Eduardo Fox, pc/trusts and Latin America manager at Appleby added that tax information exchange agreements (TIEA) with Latin American countries and “advanced negotiations” with others like Chile and Colombia — which had recently excluded Bermuda from a 40-plus list of “tax havens” – have further helped the Bermuda brand in the region.
The conference found that while US formations continue to dominate the field in Bermuda, the Island welcomed three Latin American entities this year and there is an expectation that more will follow.
Leslie Robinson, assistant director within the Department of Licensing and Authorisations at the Bermuda Monetary Authority said that despite economic headwinds, 2013 had been a robust year for the captive sector, with 71 new insurance company registrations by the end of November.
“We have been having a busy last few Fridays at the Assessment and Licensing Committee meetings in December and we are looking to have a very good year by the time the end of December comes in terms of total registrations,” said Robinson.

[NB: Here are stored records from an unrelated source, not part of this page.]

Computed values

| crystal | symmetry | system | method | remark | result |
|---|---|---|---|---|---|
| anosovite-type Ta3N5 | - | Mo incorporated on the Ta sublattice (Mo_Ta), 8f (0, 0.13, 0.56) | r2SCAN with HSE06 band edges | - | ZPL (h⁺ capture at q = 0) 1.78 eV; Franck–Condon relaxation energy on hole trapping by the 0 charge state 0.46 eV; ⟨ħω⟩ (h⁺ capture, initial q = 0) 72 meV; lower bound to the Huang-Rhys S factor for hole capture at a centre in charge state 0 6.4; ΔE_b (classical, nonradiative hole capture, q = 0) 0.93 eV; PL peak position for radiative hole capture by the 0 charge state 1.31 eV |
| Ga5As3Se3 | Pmm2 | Se vacancy, site 1b at 0 0.5 0.76 | r2SCAN+rVV10 with HSE06 band edges | - | ZPL (h⁺ capture at q = -1) 1.12 eV; Franck–Condon relaxation energy on hole trapping by the -1 charge state 0.18 eV; ⟨ħω⟩ (h⁺ capture, initial q = -1) 23 meV; lower bound to the Huang-Rhys S factor for hole capture at a centre in charge state -1 7.9; ΔE_b (classical, nonradiative hole capture, q = -1) 1.19 eV; PL peak position for radiative hole capture by the -1 charge state 0.94 eV |
| C12H6Li2O4 | P21/c, #14 | H-site vacancy (V_H), 4e (0.5, 0.05, 0.17) | r2SCAN+rVV10 with HSE06 band edges | further charges may be stable | ZPL (e⁻ capture at q = +1) 2.68 eV; Franck–Condon shift for electron capture at charge +1 0.30 eV; ⟨ħω⟩ (e⁻ capture, initial q = +1) 108 meV; lower limit of the Huang-Rhys parameter for electron capture at q = +1 2.7; classical electron capture barrier for charge state +1 4.81 eV; emission maximum assuming radiative electron capture by a center of charge +1 2.38 eV |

It is also hoped that Bermuda will begin to gain more traction in attracting Canadian captives to its shores. Gibbons said “the market for large entities forming captives is generally mature and has a strong foundation in Barbados. But the TIEA levels the playing field with Barbados.”
“Combined with Bermuda’s strong infrastructure, economy, and re/insurance sector we are in a strong competitive position to grow our Canadian captive presence. A recent Bermuda-sponsored event saw renewed interest from bigger players mainly in oil and gas with operations in the US. Going back to captive core competencies, beyond tax benefits, are the key to winning Canadian business.”